Old People Need Electric Cars

2012 Fisker Karma. For young, rich, sexy people.

A lot of new electric cars are marketed as being cool in a green way, with the likes of Tesla Motors and Fisker Automotive making sexy and sporty cars aimed at the trendy rich guy with an "eco conscience". Whilst these cars give plug-in motoring a poster child or two (and A-listers something much nicer to drive than a pious Prius), that is not the right way for electric cars to be going. Nope, old folk need them more.

You see, today's elder popularity grew up in a bygone age, where 'gay' meant 'happy' and communication usually required a quill or direct eye contact. To a lot of them, the modern car must be a baffling and devious machine. You might have to deal with a clutch pedal (which could make for jerky driving as one's legs grow tired), there's a steering wheel covered in buttons that do Lord-knows-what, a dashboard similarly swathed in functions and "Infotainment" - a word that didn't even exist in the 1950s - and when it inevitably breaks down or needs an MOT/service, you need to take your car to a garage where an oily-handed man with very little hair talks "jargon" at you before asking for a hefty sum to keep your independence intact. Plus you need to buy a car that isn't broken in the first place (that pension pennies can afford you), then insurance, tax which could cost anything from £0 to £430, and you have to keep going to a petrol station to fill the damned thing up with money to prevent yourself from winding up still at the side of the road waiting for the AA man to arrive and talk "jargon" at you in a slightly condescending manner before towing you home and charging you more money. It can all be something of a nightmare. Cars are too complicated for some people.

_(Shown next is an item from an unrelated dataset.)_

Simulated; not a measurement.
{"formula": "Mn3Ir", "space_group": "Pm-3m", "property": "magnetic ground state among collinear orders", "method": {"name": "r²SCAN", "program": "dft", "known_error": "On metals of V to Ni other than oxides and halides in our tests, it told rightly whether a magnet has a net moment or is an antiferromagnet in 82 of 96, made strong magnets' net moments 14% too large on average, and gave moments to 13 of 22 that have no magnetic order."}, "notes": ["The moments are spins alone, and a site's is that within a sphere whose radius is about 0.4 of its atom's shortest bond.", "The values with spin–orbit coupling rest on a further run, with no atom moved and the spins started along c. All the others leave it out.", "Moments that are too large can reverse the polarisation's sign, as they do in iron.", "In our tests r²SCAN made most magnetic metals' net moments too large, a few by over half. A weak moment can be several times too large, and even a large one may not be real.", "r²SCAN's large moments on Mn made several metals' volumes over 5% too large in our tests."], "caution": "Some of these results are doubtful; see the notes after them.", "structure": {"cell": {"a": 3.817}, "sites": [["Mn", "3c", 0, 0.5, 0.5], ["Ir", "1a", 0, 0, 0]], "relaxed_in": "r²SCAN", "starting_structure": "a calculated one from the Alexandria database"}, "values": {"magnetic_order": "ferrimagnetic", "kind_of_order_is_decided_in_this_method": true, "net_moment_μB_per_formula_unit": 3.7, "magnetisation_T": 0.78, "site_moments_μB": {"Mn": [3.64, -3.74], "Ir": 0.14}, "spin_polarisation_at_fermi_level_percent": -37, "with_spin_orbit": {"sizes_of_spin_moments_μB": {"Mn": 3.67}, "net_spin_moment_μB_per_formula_unit": 3.71}, "without_it_on_the_same_k_points": {"sizes_of_spin_moments_μB": {"Mn": 3.68}, "net_spin_moment_μB_per_formula_unit": 3.71}, "list_of_orders": [{"order": "the ground state's order (spins opposed in 2/3 of the Mn–Mn pairs at 2.77 Å and none at 3.91 Å)", "energy_meV_per_magnetic_atom": -350}, {"order": "spins opposed in 1/3 of the Mn–Mn pairs at 2.77 Å and 1/3 at 3.91 Å", "energy_meV_per_magnetic_atom": -300}, {"order": "spins opposed in 2/3 of the Mn–Mn pairs at 2.77 Å and 1/3 at 3.91 Å", "energy_meV_per_magnetic_atom": -290}, {"order": "spins opposed in half of the Mn–Mn pairs at 2.77 Å and all at 3.91 Å", "energy_meV_per_magnetic_atom": -194}, {"order": "parallel spins", "energy_meV_per_magnetic_atom": 0}]}, "ground_state": {"method": "r²SCAN", "program": "dft", "energy_above_hull_meV_per_atom": 0}, "notes_on_the_results": {"notes": ["By their coarse meshes of k-points, the list's energies can be several meV off.", "The polarisation is averaged over about 0.1 eV, and is negative since it favours the minority spin.", "Spins are opposed in 2/3 of the Mn–Mn pairs at 2.70 Å and in none at 3.82 Å.", "This is the lowest state found from six collinear starts. The list's distances and energies, per Mn, are from rougher runs with fewer k-points, on the structure relaxed from parallel spins. With the two compared states relaxed and with the full k-points, this state lies 399 meV per Mn below parallel spins.", "By our own fit to the orders' energies, the couplings compete. So a non-collinear order, which this search leaves out, is likely to be lower.", "In its magnetic order, a distortion strains the crystal by up to 2.3%, which is averaged out in the structure that is given."]}}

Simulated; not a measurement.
{"formula": "PuSi2", "space_group": "P6/mmm", "property": "Bader charges", "method": {"name": "r²SCAN, with Bader's analysis of the density", "program": "our DFT code", "known_error": "In our tests on over 100 crystals, our DFT code's and VASP's mean charges of an element differed by 0.01 e in the median, and by about 0.3 e at most, in perchlorates, where our DFT code's match a calculation with all the electrons."}, "notes": ["A Bader charge is not an oxidation state: in a salt it's usually smaller, and in an alloy it also counts how the atoms share the space.", "Our own script averages the atoms' charges, and gives any maximum of the density on a bond between two like atoms of a non-metal or metalloid to those atoms.", "Electrons between the atoms, as in an electride, count as an atom's unless the density has a maximum there.", "The values leave out spin–orbit coupling.", "The remaining notes are on the crystal's structure and ground state.", "A partly filled 5f shell has several states in r²SCAN, and a calculation can end in one that is up to 0.1 eV per atom above the lowest, with another gap and another ranking of the magnetic orders. In our tests, r²SCAN's volumes for metals with moments on plutonium ran from 6% too small to 10% too large.", "The ground state's moments on plutonium are the spins alone, without the orbital moments that spin–orbit coupling brings. The real moments on plutonium, and their order, may be quite different, and in many such metals they vanish.", "DFT can miss strong correlation in the 5f bands of plutonium, so the real states at the Fermi level may be quite different.", "r²SCAN can give a metal moments that are too large, or that the real one lacks, and can choose the wrong order."], "caution": "The crystal's structure or ground state is in some doubt; see the notes after the results.", "values": {"mean_charges_e": {"Pu": 1.23, "Si": -0.61}, "mean_basin_volumes_Å3": {"Pu": 20.4, "Si": 17.9}}, "structure": {"cell": {"a": 4.022, "c": 4.021}, "sites": [["Pu", "1a", 0, 0, 0], ["Si", "2d", "1/3", "2/3", 0.5]], "relaxed_in": "r²SCAN", "starting_structure": "a calculated one from the Materials Project"}, "ground_state": {"method": "r²SCAN", "program": "our DFT code", "energy_above_hull_meV_per_atom": 0, "magnetic_order": "antiferromagnetic", "kind_of_order_is_decided_in_this_method": false}, "notes_on_the_results": {"notes": ["The remaining notes are on the crystal's structure and ground state.", "In its magnetic order, a distortion strains the crystal by up to 0.3%, which is averaged out in the structure that is given.", "Spin–orbit coupling takes the ground state's density of states at the Fermi level from 0.42 to 0.52 per eV per atom.", "Its orders lie further apart than couplings of spins could put them, mostly by their fillings of the 5f orbitals, so the order is in doubt."]}, "run_times": {"this_property": ["Our DFT code, r²SCAN single point with Bader charges (6 atoms, 720 k-points, spin-polarised): 38 s on 4 vCPUs (AMD EPYC)."]}}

An electric car, on the other hand, has very few of these things. Inevitably, there will still be some "Infotainment" to learn to use, but if your grandchild's Nintendo DS is easy to work out, surely that is too? Especially now that more and more cars just have a big screen for all that stuff instead of myriad cryptically-labelled buttons. Also, you just have to put it in D, ease off the brake and coast around at 25mph as usual with consummate ease, and when you do, there's no engine for you to wear down by going everywhere at 1500-2000rpm, just a few batteries and a whirring electric motor turning the front wheels (Tesla and Fisker Karma aside). You won't have to keep forking out for petrol (although unless Nissan's "Battery Swap" scheme gets under way, your electricity bill might jump up a little), and there's also much less to go wrong in an MOT/service, with no fluid levels to top up and that pesky petrol motor replaced with mere batteries and a big electric motor, which will last for years and years before you need to replace them. The massive drop in moving parts means a massive drop in potential beakdowns. Plus, there's no tax on "Zero-Emission vehicles", so it can cost almost nothing to run (even the sporty Tesla costs just 4p per mile), especially if Fisker's idea of putting a solar panel on the roof to provide extra charge becomes popular among EVs, like it should.

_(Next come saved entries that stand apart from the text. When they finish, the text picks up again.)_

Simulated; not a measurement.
{"formula": "NiPS3", "space_group": "C2/m", "property": "pair of antisites", "of": {"defect": "P and S on each other's sites", "charge": 0}, "method": {"name": "r²SCAN+rVV10 supercell, relaxed in a fixed cell", "program": "dft", "known_error": "It wasn't checked against measurement; in our tests larger cells changed it by up to 0.52 eV, and may change it by more where the two atoms aren't neighbours or leave their sites."}, "notes": ["Two nearby atoms of unlike elements, from among P and S, were exchanged in an antiferromagnetic supercell of 60 atoms that repeats every 10.0 Å, and all atoms were relaxed in the fixed cell.", "Only the neutral defect was calculated, though in a crystal with a gap a charged one may cost less.", "An element's sites are numbered in the order in which the structure lists them.", "The remaining notes are on the crystal's structure and ground state.", "Without a U, the gap in r²SCAN+rVV10 of a compound with moments on an open d shell can be several times too narrow.", "r²SCAN+rVV10 can choose the wrong magnetic order, or give one to a crystal that really has none."], "values": {"energy_to_exchange_two_nearby_atoms_eV": 3.25}, "structure": {"cell": {"a": 5.806, "b": 10.053, "c": 6.628, "beta": 106.88}, "sites": [["Ni", "4g", 0, 0.1666, 0], ["P", "4i", 0.4424, 0, 0.8295], ["S", "4i", 0.2384, 0, 0.241], ["S", "8j", 0.2516, 0.3287, 0.2403]], "relaxed_in": "r²SCAN+rVV10", "starting_structure": "a calculated one from the Materials Project"}, "ground_state": {"method": "r²SCAN+rVV10", "program": "dft", "energy_above_hull_meV_per_atom": 0, "magnetic_order": "antiferromagnetic"}, "notes_on_the_results": {"notes": ["The cheapest pair is P–S1 (2.04 Å), whose exchange takes 3.25 eV.", "The mean distance to the atoms that were nearest to each site goes from 2.07 to 2.12 Å with S on P's site (2 P and 2 S, which end at 2.06 to 2.23 Å) and from 2.04 to 2.06 Å with P on S1's site (1 S).", "The crystal's gap in r²SCAN+rVV10 is 1.54 eV, and the swap leaves 2.0 electrons in it, about 0.4 eV above the valence band.", "A learned potential (PET-OMat) gave DFT its first guesses, and found no other low minimum by pushing the atoms around this pair, leaving aside any in which it goes back. Also relaxed: P–S2 (2.04 Å), 0.01 eV higher. The relaxation kept any symmetry that the pair has, which may be all that stops its atoms from going back."]}, "run_times": {"this_property": ["The learned potential PET-OMat, relaxations of a supercell with an antisite pair (60 atoms, 2 defect positions): 42 s on 16 vCPUs (Intel Xeon).", "r²SCAN+rVV10 relaxation in a fixed cell, 3 runs (60 atoms, 6 k-points, spin-polarised): from 39 s (4 steps) to 79 s (7 steps) on 16 vCPUs, summing to 2.7 min.", "r²SCAN+rVV10 single point, 3 runs (spin-polarised): from 9 s (20 atoms, 48 k-points) to 80 s (60 atoms, 16 k-points) on 16 vCPUs (Intel Xeon), summing to 2.8 min.", "r²SCAN+rVV10 single point (20 atoms, 18 k-points, spin-polarised): 30 s on 4 vCPUs (Intel Xeon).", "Together these used 1.7 vCPU-hours.", "Its runs, timed or not, include those on the perfect crystal."]}}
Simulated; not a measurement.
{"formula": "Ba4OCl6", "space_group": "P6_3mc", "property": "effective masses", "method": {"name": "r²SCAN+rVV10 without spin–orbit coupling or phonons, as the bare bands' conductivity masses, averaged over each edge's carriers at 300 K", "program": "The DFT code and BoltzTraP2 26.3.1", "known_error": "We have no test on bands as narrow as its holes', whose masses depend strongly on the functional, and whose real carriers often hop as small polarons, while in our tests the electrons' masses of 12 semiconductors were 8% off HSE06's."}, "notes": ["A carrier's mass is the harmonic mean over directions.", "The distance to the next band is the least at one k-point, among the states within 0.1 eV of the edge.", "The remaining notes are on the crystal's structure and ground state.", "The gap of a halide in r²SCAN+rVV10 is typically 25 to 35% too narrow, by our tests."], "structure": {"cell": {"a": 9.968, "c": 7.487}, "sites": [["Ba", "2b", "1/3", "2/3", 0], ["Ba", "6c", 0.1955, 0.8045, 0.4349], ["O", "2b", "1/3", "2/3", 0.3333], ["Cl", "6c", 0.1448, 0.8552, 0.0325], ["Cl", "6c", 0.4716, 0.5284, 0.7199]], "relaxed_in": "r²SCAN+rVV10", "starting_structure": "a measured one from the Crystallography Open Database"}, "values": {"electron_mass_mₑ": 0.57, "electron_masses_by_direction_mₑ": {"in the ab plane": 0.66, "along c": 0.44}, "electron_density_of_states_mass_mₑ": 0.54, "effective_density_of_conduction_states_at_300_K_per_cm3": 9.9e+18, "conduction_bottom_at": "Γ", "distance_to_the_next_conduction_band_eV": 0.14, "hole_mass_mₑ": 11, "hole_masses_by_direction_mₑ": {"in the ab plane": 9.8, "along c": 16}, "hole_density_of_states_mass_mₑ": 14, "effective_density_of_valence_states_at_300_K_per_cm3": 1.3e+21, "valence_top_at": "H", "distance_to_the_next_valence_band_eV": 0.0}, "ground_state": {"method": "r²SCAN+rVV10", "program": "dft", "energy_above_hull_meV_per_atom": 0, "magnetic_order": "none"}, "notes_on_the_results": {"notes": ["Two bands meet at the valence top."]}, "run_times": {"this_property": ["r²SCAN+rVV10 single point with band energies, 5 runs (22 atoms, 3×3×3 k-mesh): from 16 s (bands at 20 k-points) to 1.8 min (bands at 320 k-points) on 16 vCPUs (AMD EPYC), summing to 5.4 min.", "BoltzTraP2, band interpolation and Boltzmann transport (22 atoms, 10 bands, 135 irreducible k-points): 4 s on 4 vCPUs (AMD EPYC).", "Together these used 86 vCPU-minutes."]}}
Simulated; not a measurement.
{"formula": "K3CrO3F3", "space_group": "R3", "property": "effective masses", "method": {"name": "r²SCAN without spin–orbit coupling or phonons, as the bare bands' conductivity masses, averaged over each edge's carriers at 300 K", "program": "The DFT code and BoltzTraP2 26.3.1"}, "notes": ["A carrier's mass is the harmonic mean over directions.", "The distance to the next band is the least at one k-point, among the states within 0.1 eV of the edge.", "A density-of-states mass gives the effective density of states at 300 K, and can lie under the conductivity mass where a band isn't parabolic.", "Values are capped at 50 mₑ. A heavier mass is only rough, and the interpolation's noise can make it far too light.", "Coordinates of k are in the reciprocal axes of the conventional cell.", "The remaining notes are on the crystal's structure and ground state.", "In a chromate or an alkali metal's vanadate, the gap in r²SCAN can be too wide, as four were by 15 to 23% in our tests."], "caution": "Some of these results are doubtful; see the notes after them.", "structure": {"cell": {"a": 6.138, "c": 14.656}, "sites": [["K", "3a", 0, 0, 0], ["K", "3a", 0, 0, 0.247], ["K", "3a", 0, 0, 0.5089], ["Cr", "3a", 0, 0, 0.7584], ["O", "9b", 0.0641, 0.4697, 0.4716], ["F", "9b", 0.1297, 0.7278, 0.328]], "relaxed_in": "r²SCAN", "starting_structure": "a guess, made by putting other elements into a known structure and scaling its cell"}, "values": {"electron_mass_mₑ": 5.9, "electron_masses_by_direction_mₑ": {"in the ab plane": 6.2, "along c": 5.4}, "electron_density_of_states_mass_mₑ": 4.5, "effective_density_of_conduction_states_at_300_K_per_cm3": 2.4e+20, "conduction_bottom_at": "zone-boundary point k = (0, 0, 1.5)", "distance_to_the_next_conduction_band_eV": 0.11, "hole_mass_mₑ": "over 50", "hole_masses_by_direction_mₑ": {"in the ab plane": "over 50", "along c": "over 50"}, "hole_density_of_states_mass_mₑ": 37, "effective_density_of_valence_states_at_300_K_per_cm3": 5.7e+21, "valence_top_at": "Γ", "distance_to_the_next_valence_band_eV": 0.14}, "ground_state": {"method": "r²SCAN", "program": "dft", "energy_above_hull_meV_per_atom": 71, "magnetic_order": "none"}, "notes_on_the_results": {"notes": ["Holes, whose edge lies at Γ: 91 mₑ in the ab plane and 85 along c, with a harmonic mean of 89. Their density-of-states mass, with all bands and valleys, is 37.0 mₑ. At the edge's own wavevector, the next band lies 0.16 eV lower. Among the states within 0.1 eV of the edge, that vertical distance falls to about 0.14 eV."], "on_the_method": {"known_error": "We have no test on bands as narrow as its electrons' and holes', whose masses depend strongly on the functional, and whose real carriers often hop as small polarons."}}, "run_times": {"this_property": ["r²SCAN single point with band energies, 3 runs (10 atoms, 4×4×4 k-mesh): from 5 s (bands at 1 k-point) to 26 s (bands at 90 k-points) on 4 vCPUs, summing to 53 s.", "r²SCAN single point with band energies, 2 runs (10 atoms, 4×4×4 k-mesh, bands at 320 k-points): 12 to 21 s each on 16 vCPUs (Intel Xeon).", "BoltzTraP2, band interpolation and Boltzmann transport (10 atoms, 6 bands, 110 irreducible k-points): 6 s on 4 vCPUs (AMD EPYC).", "Together these used 13 vCPU-minutes."]}}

2011 Nissan Leaf, for normal people. Well, the ones with £26,000 at least.
The problem with this observation is that one of those foibles is not yet addressed: electric cars are still very expensive. The very normal-looking Nissan Leaf to your eyes' left costs around £31,000, which is at least £10,000 more than equivalent cars such as the Ford Focus, Vauxhall Astra, VW Golf and Renault Megane. Even with the government giving you £5000 of that back, it is still a lot, and I seriously doubt that the majority of elderly drivers buy their cars new, as pensions and over 50 plans won't pay for commodities such as a shiny new car, so in effect it's even more expensive than the usual choice. The easy thing to say at this point is "give it another 5 years - electric cars will be just as good as combustion-engine cars by then", but people have said that pretty much every 5 years for the last decade or two, maybe longer. Viable EVs like the Nissan Leaf, electric Citroen C1 and Mitsubishi i-MiEV have been around for a little while now and are still very thin on the ground. Less-than-viable hideous plastic low-range low-speed deathtraps like the G-Wiz and all the other stupidly named e-snotboxes available in the UK are hard to find outside of London. It's looking like things are on the verge of changing - the Leaf is the European Car Of The Year - but I still think that EVs won't genuinely take off for another 5-10 years, and only then can the elderly start doing the car equivalent of swapping a record player for a CD player.